Thursday, October 23, 2014

NYT:
Our story of last week by Jeff Cohen, “The assault by the Washington Post, New York Times and Los Angeles Times drove Gary Webb out of the newspaper business, and ultimately to his death” now has a response from the NYT.

UPDATE: The NYT finally reviewed “Kill the Messenger” and it's another hatchet job too. The NYT is still saying that Webb's reporting was "deeply flawed," and that rival newspapers easily "blew holes in his story." Our newspaper of record offers no examples of Webb's flawed reporting, but then again nothing substantial was offered the first time The NYT savaged his journalistic credibility. 

Most of the movie review is another thinly veiled attack on Webb's series, calling it a "lurid presentation" and criticizing "his willingness to draw causality based on very thin sourcing and evidence." Referring to its own supposed august position in the US media, The NYT concludes with the observation that "Sometimes, when David takes on Goliath, David is the one who ends up getting defeated."

Just in case anyone could miss how bad Gary Webb really was, he is described in the movie review as: "lurid," "overheated," "oversold," and "wrong." And that's before Tim Golden, a NYT reporter who had attacked him 18 years ago, is brought in to say, "the hand that struck Mr. Webb was mostly his own. Webb made some big allegations that he didn't back up..." 

And Tim Golden's qualifications? "Extensive background covering the CIA and Central America," according to The NYT. Of course, The NYT has learned nothing from Gary Webb's professional assassination, except that it is safer and more profitable being a whore to the CIA than to do honest reporting.

———

Guardian UK:
“The UK authorities are operating a surveillance system where “anything goes” and their interceptions are more intrusive to people’s privacy than has been seen in the US, Edward Snowden said.

Speaking via Skype at the Observer Ideas festival, held in central London, the whistleblower and former National Security Agency specialist, said there were “really no limits” to the GCHQ’s surveillance capabilities.

He said: ‘In the UK … is the system of regulation where anything goes. They collect everything that might be interesting. It’s up to the government to justify why it needs this. It’s not up to you to justify why it doesn’t … This is where the danger is, when we think about … evidence being gathered against us but we don’t have the opportunity to challenge that in courts. It undermines the entire system of justice.’ “ 

—>The NYT didn’t print this story. Very much like the original revelations of massive data collection by its own reporter, James Risen, our newspaper of record only defies the surveillance state when it is forced to do so. Risen had to publish a book to get the NYT to print his first story of massive US spying on its own citizens.

------

Fair:
"NPR's Morning Edition (10/8/14) decided to examine the terminology used to describe Israel's illegal building projects in the West Bank, which could have been a useful exercise. Unfortunately, its sole source for the discussion was an Israeli newspaper columnist who essentially endorsed the Israeli government's misleading rhetoric.

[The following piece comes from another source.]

Calculated properties

The etch step (*O)3Si(OH) + HF(g) + H2O(g) → (*O)3SiF + H2O(g) + H2O(g) (HF replacing OH, with H2O as the proton's relay) on amorphous SiO2 surface with 1.4 free OH/nm² (Si center with Si-O distances of 1.62, 1.64, 1.64 and 1.66 Å before reaction, 1.62 Å bond cleaved, 1.45 nm² simulation cell) was studied in HSE06-D3(BJ)//r²SCAN+rVV10 (remark: not checked against measurements; a lower adsorbed state, with the proton already passed, may exist; one patch of a glass that a learned potential made; one site of one small amorphous model; the surface is metastable, as it has a lower form), where its E_coads (both molecules before reaction, negative when bound) equals -0.99 eV.

The etch step (*Ge)(*Si)(*SiH)SiF + HF(g) + H2O(g) → (*Ge)(*Si)SiF2 + *SiH2 + H2O(g) (HF breaking the Si-Si dimer bond, with H2O as the proton's relay; Ge in place of one of the site's Si neighbours) on dimer-reconstructed Si(100)-(2×1) surface with each dimer atom capped by one H (1.18 nm² surface cell) was studied in HSE06-D3(BJ)//r²SCAN+rVV10 (remark: not checked against measurements), where its E_coads of both molecules before reaction (negative if bound) equals -0.73 eV, its energy of the separated products relative to the separated reactants equals -1.38 eV, its E(adsorbed products) − E(separated reactants) equals -1.58 eV and its ΔE_des of the gaseous product equals 0.19 eV.

Within HSE06-D3(BJ)//r²SCAN+rVV10 with a ωB97M-V cluster correction, the etch step (*N)SiF3 + HF(g) + NH3(g) → *NH + NH3(g) + SiF4(g) (HF breaking the last Si-N back bond, with NH3 as the proton's relay; once the site has reacted with 2 HF) on β-phase Si3N4 (0001) surface functionalized with OH at 6.0 groups/nm² and NH at 6.0 groups/nm² (1.50 nm² surface cell) (remark: not checked against measurements; a lower adsorbed state, with the proton already passed, may exist; a proton is already shared or passed in the adsorbed state; the surface is metastable, as it has a lower form) is found to have an E_coads (both molecules before reaction, negative when bound) of -1.42 eV.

NPR aired excerpts from a recent interview with Israeli Prime Minister Benjamin Netanyahu (Morning Edition, 10/2/14), in which he said of a planned expansion: ’These are not settlements. These are neighborhoods in Jerusalem.’

As host Steve Inskeep explained: ‘It matters a lot to Israelis and Palestinians alike just what things are called. The differences in language suggest differences in ways of seeing the issue on the ground.’

This is certainly true. But what to call something depends on what that thing ‘on the ground’ really is. Under international law, it's illegal to colonize territories captured in war, which is what Israel is doing by constructing housing for Israelis in the Occupied Territories of the West Bank. This is true whether or not Israel claims sovereignty over the land, as it does in the part of the West Bank known as East Jerusalem, as it's also illegal to annex territory captured in war. But that was not the kind of perspective NPR was looking to share with listeners. Instead, Morning Edition turned to historian Ari Shavit, a columnist for the Israeli newspaper Ha'aretz.“


—>NPR helps its listeners make the transition from “colonies” to “settlements” and now to “neighborhoods.” Anything to make apartheid Israel look good.